Key research themes
1. How can transportation equity analyses move beyond group disparities to effectively address accessibility insufficiencies?
Traditional transportation equity research often focuses on disparities in average accessibility levels between social or demographic groups. However, this disparity approach can mask significant within-group variation and fail to evaluate whether accessibility levels are sufficient for individuals' meaningful participation in society. This theme investigates frameworks and methodologies that shift from comparing relative differences to assessing absolute insufficiencies in accessibility, thereby better capturing true inequities and informing more targeted interventions.
2. What are the theoretical foundations and normative frameworks underpinning transportation justice as a transformative agenda beyond equity?
While transportation equity focuses on the fair distribution of transportation benefits and burdens, transportation justice introduces a broader critical perspective that challenges systemic and structural inequities, including power imbalances and historical injustices. This research theme explores normative theories such as the capabilities approach, mobility justice, and social justice to develop a holistic framework that addresses procedural fairness, inclusion, and transformative social change in transport planning and policy.
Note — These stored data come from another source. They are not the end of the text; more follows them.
Q: What does r2SCAN+rVV10 give for ScAlN2(100) [wurtzite (11-20)] with a CaI2(0001) overlayer?
A: The work of interfacial separation is 0.31 J/m², the shortest nearest-neighbor distance across the interface is 3.21 Å and the interface dipole is -0.27 eV.

Q: What does r2SCAN+rVV10 give for P6322 BaAl2O4(0001) on P63/mmc BN(0001)?
A: The work of interfacial separation is 0.44 J/m², the shortest nearest-neighbor distance across the interface is 1.50 Å and the interface dipole is -1.62 eV.

Q: What does r2SCAN+rVV10 give for Hf3Ge2(111) with a Zr(10-10) overlayer?
A: The work of interfacial separation is 3.72 J/m², the shortest nearest-neighbor distance across the interface is 2.66 Å and the contact potential difference (CPD) is -0.90 eV.

Task: estimate the r2SCAN+rVV10 result for KPrTe2(0001) with a RuGa2(001) overlayer.
Answer: work of interfacial separation 0.33 J/m², shortest nearest-neighbor distance across the interface 3.23 Å and interface dipole 2.09 eV

Task: estimate the r2SCAN+rVV10 result for F-43m TaRuSb(110) on I-42d ZnSnSb2(110).
Answer: work of interfacial separation 2.28 J/m², shortest nearest-neighbor distance across the interface 2.65 Å and interface dipole -0.02 eV

Q: What does r2SCAN+rVV10 give for BaSnO3(100) with a NiSi2(110) overlayer (remark: this method failed a lab check: work of separation)?
A: The work of interfacial separation is 1.42 J/m².

Q: What does r2SCAN+rVV10 give for LaAsTe(001) with an In4Se3(010) overlayer?
A: The work of interfacial separation is 0.44 J/m², the shortest nearest-neighbor distance across the interface is 2.93 Å and the interface dipole is 0.78 eV.

Task: estimate the r2SCAN+rVV10 result for Ba2NF(10-14) with a RbBr(100) overlayer.
Answer: work of interfacial separation 0.25 J/m², shortest nearest-neighbor distance across the interface 3.14 Å and interface dipole -0.04 eV

Task: estimate the r2SCAN+rVV10 result for cubic CdSe(110) with a CaTiO3(100) overlayer.
Answer: work of interfacial separation 0.43 J/m², shortest nearest-neighbor distance across the interface 2.24 Å and interface dipole -0.74 eV

Q: What does r2SCAN+rVV10 give for LaGa2(0001) with a FePt(100) overlayer?
A: The work of interfacial separation is 4.01 J/m², the shortest nearest-neighbor distance across the interface is 2.88 Å and the contact potential difference (CPD) is 1.12 eV.

Task: estimate the r2SCAN+rVV10 result for GdAlO3(110) with a rhombohedral Al2O3(01-12) overlayer.
Answer: work of interfacial separation 2.31 J/m², shortest nearest-neighbor distance across the interface 1.78 Å and interface dipole 0.76 eV

Task: estimate the r2SCAN+rVV10 result for BaSe3(100) with an InAs(111)A overlayer.
Answer: work of interfacial separation 0.95 J/m², shortest nearest-neighbor distance across the interface 2.41 Å and interface dipole 0.20 eV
First-principles data

HfSe6TiZr (space group P3m1, No. 156), Lu incorporated on the Zr sublattice (Lu(Zr)), sublattice concentration 1/4 | rev-vdW-DF2 (remark: doubtful: it includes the strain energy of another functional's geometry) | energy of substitution 0.05 eV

DFT results

| crystal | space group | expt. | theory | bulk modulus [GPa] |
|---|---|---|---|---|
| orthorhombic FeCo3Ge | Cmcm, #63 | - | DFT-r2SCAN | 189 |
| tetragonal CuAu6Zn2 | P4_2/mnm, #136 | - | DFT-r2SCAN | 146 |
| orthorhombic Y5Ga2Sb2 | Cmce, #64 | - | r2SCAN+rVV10 | 68 |
| Sr3Al2P4 | C2/c | - | DFT-r2SCAN | 56 |
| monoclinic SrPbO2 | P2_1/c, #14 | - | DFT-r2SCAN | 58 |
| orthorhombic K2MgS2 | Ibam, #72 | - | DFT-r2SCAN | 27 |
| cubic Sc3TiN4 | Pm-3m, #221 | - | DFT-r2SCAN | 232 |
| orthorhombic Y2Ge | Cmcm, #63 | - | DFT-r2SCAN | 63 |
| orthorhombic SrCuScTe3 | Cmcm, #63 | - | r2SCAN+rVV10 | 47 |
| orthorhombic Er2PtAu | Pmc2_1, #26 | - | DFT-r2SCAN | 108 |
| trigonal YTa2Ru3 | P-3m1, #164 | - | DFT-r2SCAN | 188 |
| tetragonal BiGa2S4 | P4/nnc, #126 | - | DFT-r2SCAN | 25 |
| Bi3SbS6 | P21/m | - | r2SCAN+rVV10 | 34 |
| rhombohedral lead metagermanate | R-3, #148 | PbGeO3 (Pm-3m): bulk modulus = 196 GPa (powder, Birch-Murnaghan fit to diamond-anvil-cell P-V data) | DFT-r2SCAN | 41 |
| hexagonal Fe6Ge2Si | P-62m, #189 | - | DFT-r2SCAN | 175 |
| tetragonal Hf4NbN5 | I4/m, #87 | - | DFT-r2SCAN | 287 |
| CrVO4 | C2/m | CrVO4 (orthorhombic CrVO4-type (phase III), Cmcm): bulk modulus = 63 GPa (300 K, high-pressure powder XRD) | r2SCAN+U | 160 |
| orthorhombic Nb6Mo5Pt | Immm, #71 | - | DFT-r2SCAN | 228 |
| monoclinic AuAs2 | C2/c, #15 | - | DFT-r2SCAN | 70 |
| trigonal RhPd2Be3 | P-3m1, #164 | - | DFT-r2SCAN | 202 |
| cubic BaSr3O4 | Pm-3m, #221 | - | DFT-r2SCAN | 88 |
| cubic Sc3SnB | Pm-3m, #221 | - | r2SCAN+rVV10 | 90 |
| CeMg2Si2-type BaPd2As2 | - | - | r2SCAN+rVV10 | 62 |
| orthorhombic Ti6Zn5In | Immm, #71 | - | DFT-r2SCAN | 112 |
| tetragonal Sc11Ga10 | I4/mmm, #139 | - | DFT-r2SCAN | 83 |
| tetragonal KAlTe2 | I4/mcm, #140 | - | r2SCAN+rVV10 | 24 |
| Mn6FeRh | P4/mmm | - | DFT-r2SCAN | 118 |
| δ-titanium nitride | - | bulk modulus = 277 GPa | DFT-r2SCAN | 297 |
| hexagonal W2Co3P | P6_3/mmc, #194 | - | DFT-r2SCAN | 322 |
| orthorhombic Ti3Sn7O20 | Cmmm, #65 | - | DFT-r2SCAN | 213 |
| monoclinic Sm2PdGa3 | Cm, #8 | - | DFT-r2SCAN | 85 |
| monoclinic V2O3(OH)2 | C2/m, #12 | - | r2SCAN+rVV10 | 81 |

3. How do sociocultural histories and power dynamics shape transportation justice outcomes in varied urban and regional contexts?
This theme examines how historical injustices, cultural identities, and sociopolitical power structures influence the distribution of transport benefits and burdens, participation in planning, and lived mobility experiences. It focuses on contextualized case studies and methodological innovations that address the intersectionality of race, ethnicity, class, and disability in transportation justice research and practice.